Sometimes after a long day of writing my mind is gripped by strange ideas about food — strange in the sense that they don’t involve Swiss cheese and crackers or peanut butter sandwiches or frozen meatloaf dinners.

One day, as it happened, I was reading a piece by Mr. Ernest Hemingway about trout fishing in Europe. In it he described a method of cooking trout he had encountered in Switzerland at rural inns. It involved boiling the trout until it turned blue in a liquor made of water, white wine vinegar, bay leaves and red pepper — not too much of any ingredient in the water, says Mr. Hemingway, without further elaboration.

This is not the blue trout described by M. F. K. Fisher, which involves placing the trout live into boiling water, unless the Swiss innkeepers were holding out on Mr. Hemingway, but it sounded fine.

I remembered that my local supermarket sometimes offers fresh
rainbow trout, so I headed over there late at night and found one
handsome specimen in the fish department. I brought it home, filled up
a large pot with water — it was a large trout — emptied about six
ounces of white wine vinegar into the water, added six fragrant bay
leaves and a light sprinkling of cayenne pepper, and set it all to
boil.
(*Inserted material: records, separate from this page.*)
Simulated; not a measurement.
{"formula": "BaCdOTe", "space_group": "P6_3mc", "property": "refractive index and optical absorption", "method": {"name": "r²SCAN+rVV10 by independent particles, moved to HSE06's gap, without excitons, local fields, phonons or spin–orbit coupling", "program": "dft", "known_error": "In our tests on 54 crystals with direct gaps over 1.2 eV, it missed the refractive index measured below the gap by 3% on average, while Abbe numbers were about a quarter too high, and absorption near the edge was often only half the measured."}, "notes": ["If p, d or f levels of Te form a band edge, spin–orbit coupling mixes them, which can shrink the spread between polarisations.", "The onsets share the error of HSE06's gap. In our tests on 150 semiconductors to which it gave 1 to 4 eV, HSE06 missed the measured gap by 0.3 eV on average, and was up to about 1 eV too narrow in ionic ones.", "The remaining notes are on the crystal's structure and ground state.", "The gap of an oxide of Zn, Cd, In or tetravalent Sn in r²SCAN+rVV10 is often half the real one.", "With spin–orbit coupling a gap in r²SCAN+rVV10 is usually too narrow, so it needn't be nearer the real one than the gap without."], "caution": "Some of these results are doubtful; see the notes after them.", "structure": {"cell": {"a": 4.436, "c": 13.067}, "sites": [["Ba", "2b", "1/3", "2/3", 0], ["Cd", "2a", 0, 0, 0.2062], ["O", "2a", 0, 0, 0.0438], ["Te", "2b", "1/3", "2/3", 0.2957]], "relaxed_in": "r²SCAN+rVV10", "starting_structure": "a calculated one from the Alexandria database"}, "values": {"refractive_index_at_long_wavelengths": 2.33, "electronic_permittivity": 5.44, "refractive_index_at_589_nm": 2.5, "refractive_index_at_589_nm_by_polarisation": {"across c": 2.57, "along c": 2.35}, "birefringence_at_long_wavelengths": 0.149, "birefringence_at_589_nm": 0.223, "abbe_number": null, "onset_of_direct_absorption_at_1_per_μm_eV": 2.61, "onset_above_band_gap_eV": 0.03, "onset_of_direct_absorption_at_10_per_μm_eV": 3.3, "direct_absorption_at_589_nm_per_μm": 0, "efficiency_of_an_ideal_solar_cell_0.5_μm_thick_by_direct_absorption_percent": 10.0}, "ground_state": {"method": "r²SCAN+rVV10", "program": "dft", "energy_above_hull_meV_per_atom": 0, "magnetic_order": "none"}, "notes_on_the_results": {"notes": ["Every transition is moved up by 0.46 eV, which makes the least direct gap 2.58 eV, as in HSE06. That is also its band gap.", "The transition across r²SCAN+rVV10's least direct gap, at Γ, is allowed: its Kane energy 2|p|²/m is 6.31 eV, as a mean over polarisations (9.5 across c and 0.00 along c). That is summed over the 2 transitions within about 0.03 eV of the lowest.", "Some polarisation reaches 1 per μm at 2.59 eV, and at 3.15 eV all of them do, a spread of 0.55 eV. By axis, it is first reached at 2.59 eV across c and 3.15 eV along c.", "Up to 10 eV, the mean ε₂, smoothed by 0.1 eV, has peaks of 8.9 at 5.0 eV and 10 at 6.3 eV.", "The mean index rises by 0.1916 from 656 to 486 nm, for an Abbe number of 7.8, which doesn't count, since the crystal absorbs at or near those wavelengths.", "Sunlight (AM1.5G) offers 5.3 mA/cm² above the band gap of 2.58 eV, of which a film 500 nm thick on a mirror, with no reflection at its front, absorbs 4.8. With only the radiative loss of a perfect absorber with that gap, a film's efficiency would be 10.0%.", "Spin–orbit coupling, which is left out, narrows the least direct gap by 0.28 eV, and may move the onsets by as much."]}, "run_times": {"this_property": ["HSE06 single point (8 atoms, 50 k-points): 25 s on 16 vCPUs (Intel Xeon).", "r²SCAN+rVV10 single point with independent-particle optics (8 atoms, 147 k-points, 103 bands, k·p interpolation between the k-points): 27 s on 4 vCPUs (AMD EPYC).", "r²SCAN+rVV10 single point with independent-particle optics (8 atoms, 147 k-points, 1 k-point for the optics, 26 empty bands): 34 s on 4 vCPUs (Intel Xeon).", "Together these used 11 vCPU-minutes."]}}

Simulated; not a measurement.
{"formula": "PdSeO4", "space_group": "C2/c", "property": "spin–orbit splittings at the band edges", "method": {"name": "r²SCAN with spin–orbit coupling", "program": "dft", "known_error": "In our tests on 11 semiconductors with no atom heavier than tellurium, r²SCAN's split-off energies were typically 5% under the measured ones (in Carrier and Wei, arXiv:cond-mat/0403409), while its gaps are usually too narrow, and its spin splittings have had only one test against measurement (Sakano et al., arXiv:1205.3005)."}, "notes": ["The bands, and so the gap, were made self-consistent with spin–orbit coupling, with no atom moved.", "The crystal has an inversion, which with time reversal keeps every level twofold, so no band's spins are split.", "Coordinates of k are in the reciprocal axes of the conventional cell.", "The remaining notes are on the crystal's structure and ground state.", "In our tests on compounds of Rh, Ir, Pd, Pt or Au with oxygen or a halogen, the gap in r²SCAN was typically 30 to 50% narrower than HSE06's, which may itself be too wide."], "caution": "The crystal's structure or ground state is in some doubt; see the notes after the results.", "structure": {"cell": {"a": 7.944, "b": 5.918, "c": 7.913, "beta": 96.97}, "sites": [["Pd", "4c", 0.25, 0.25, 0], ["Se", "4e", 0, 0.0712, 0.25], ["O", "8f", 0.0182, 0.2302, 0.0796], ["O", "8f", 0.1771, 0.0798, 0.783]], "relaxed_in": "r²SCAN", "starting_structure": "a calculated one from the Materials Project"}, "values": {"r²SCAN_gap_without_the_coupling_eV": 1.69, "r²SCAN_gap_with_the_coupling_eV": 1.62, "valence_top_at": "Γ", "conduction_bottom_at": "near k = (0.85, 0, −0.4)", "valence_spin_splitting_meV": 0, "valence_spin_splitting_coefficient_α_eV_Å": 0, "conduction_spin_splitting_meV": 0, "conduction_spin_splitting_coefficient_α_eV_Å": 0}, "ground_state": {"method": "r²SCAN", "program": "dft", "energy_above_hull_meV_per_atom": 77, "magnetic_order": "none"}, "notes_on_the_results": {"notes": ["Without the coupling, neither edge is a threefold level that lies clear of the other bands, so no split-off energy is given.", "The remaining notes are on the crystal's structure and ground state.", "Learned potentials relaxed some other structures of this formula and put them higher, and DFT didn't calculate them, so one may still be lower."]}, "run_times": {"this_property": ["r²SCAN+SOC single point with band energies (12 atoms, 48 k-points, with a search for the band edges): 2.0 min on 16 vCPUs (AMD EPYC)."]}}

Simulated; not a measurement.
{"formula": "Sr6AsN2I3", "space_group": "C2/m", "property": "spin–orbit splittings at the band edges", "method": {"name": "r²SCAN with spin–orbit coupling", "program": "dft", "known_error": "In our tests on 11 semiconductors with no atom heavier than tellurium, r²SCAN's split-off energies were typically 5% under the measured ones (in Carrier and Wei, arXiv:cond-mat/0403409), while its gaps are usually too narrow, and its spin splittings have had only one test against measurement (Sakano et al., arXiv:1205.3005)."}, "notes": ["The bands, and so the gap, were made self-consistent with spin–orbit coupling, with no atom moved.", "The crystal has an inversion, which with time reversal keeps every level twofold, so no band's spins are split.", "Coordinates of k are in the reciprocal axes of the conventional cell.", "The remaining notes are on the crystal's structure and ground state.", "The gap in r²SCAN+rVV10 is typically 20 to 30% too narrow, by our tests."], "values": {"r²SCAN_gap_without_the_coupling_eV": 2.07, "r²SCAN_gap_with_the_coupling_eV": 2.06, "valence_top_at": "zone-boundary point k = (0, 1, 0)", "conduction_bottom_at": "zone-boundary point k = (0.5, 0.5, −0.5)", "valence_spin_splitting_meV": 0, "valence_spin_splitting_coefficient_α_eV_Å": 0, "conduction_spin_splitting_meV": 0, "conduction_spin_splitting_coefficient_α_eV_Å": 0}, "structure": {"cell": {"a": 7.232, "b": 12.523, "c": 8.145, "beta": 107.28}, "sites": [["Sr", "4i", 0.3093, 0, 0.823], ["Sr", "8j", 0.244, 0.1845, 0.179], ["As", "2a", 0, 0, 0], ["N", "4g", 0, 0.3331, 0], ["I", "2d", 0, 0.5, 0.5], ["I", "4h", 0, 0.1604, 0.5]], "relaxed_in": "r²SCAN+rVV10", "starting_structure": "a calculated one from the Alexandria database"}, "ground_state": {"method": "r²SCAN+rVV10", "program": "dft", "energy_above_hull_meV_per_atom": 29, "magnetic_order": "none"}, "notes_on_the_results": {"notes": ["Without the coupling, the valence edge at the zone-boundary point k = (0, 1, 0) has three levels within 163 meV. With it, the second pair of levels there lies 145 meV lower than the first, and the third 208 meV lower. The closest fit to one threefold level has a split-off energy of 84 meV. That doesn't count as a value, since without the coupling another level lies only 181 meV beyond them, and may be among those pairs.", "Without the coupling, the conduction edge isn't a threefold level that lies clear of the other bands, so it gets no split-off energy."]}, "run_times": {"this_property": ["r²SCAN single point, 2 runs (12 atoms): 10 s (24 k-points) and 29 s (5×5×5 k-mesh) on 4 vCPUs (Intel Xeon).", "r²SCAN single point with band energies (12 atoms, 24 k-points, bands at 78 k-points): 12 s on 16 vCPUs (Intel Xeon).", "r²SCAN single point with band energies (12 atoms, 24 k-points, bands at 39 k-points): 22 s on 4 vCPUs (Intel Xeon).", "r²SCAN+SOC single point with band energies (12 atoms, 24 k-points, with a search for the band edges over many further k-points): 24 s on 16 vCPUs (Intel Xeon).", "Together these used 14 vCPU-minutes."]}}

When it was bubbling I slipped the fish in.


I turned the heat down and simmered the trout for about fifteen minutes. In
fully boiling water, ten or less would have been more than sufficient. I
tested the fish using a method recommended by an old edition of The
Joy Of Cooking
— which is to separate the meat from the bone of the
spine at the thickest middle section of the fish. When the meat there
is tender but no longer translucent, the fish is done.


I ate the fish with drawn butter, as Mr. Hemingway says the Swiss did. “They drink the clear Sion wine when they eat it,” adds Mr. Hemingway, but they don’t depend on the beverage department of a supermarket for their wine. I made do with a perfectly respectable Pinot Grigio by Bolla, cheap, dry and light.  I keep looking for the clear Sion wine, though — Sion, pictured below, is the primary wine-producing region of Switzerland:

Even without the Swiss wine, the result was a meal of almost unimaginable delicacy. Trout is delicate anyway, and the light seasonings in the water only emphasized the subtlety of its taste. It all resonated on the tongue like a memory of food — insubstantial and fleeting.

2 thoughts on “BLUE TROUT

  1. That recipe is from “The Hemingway Cookbook”, which I've got. I keep planning to start working my way through it, but so far I've only tried his recipe for the perfect Cuba Libre — which is great, as long as you use Mexican Coke, which is made with real sugar.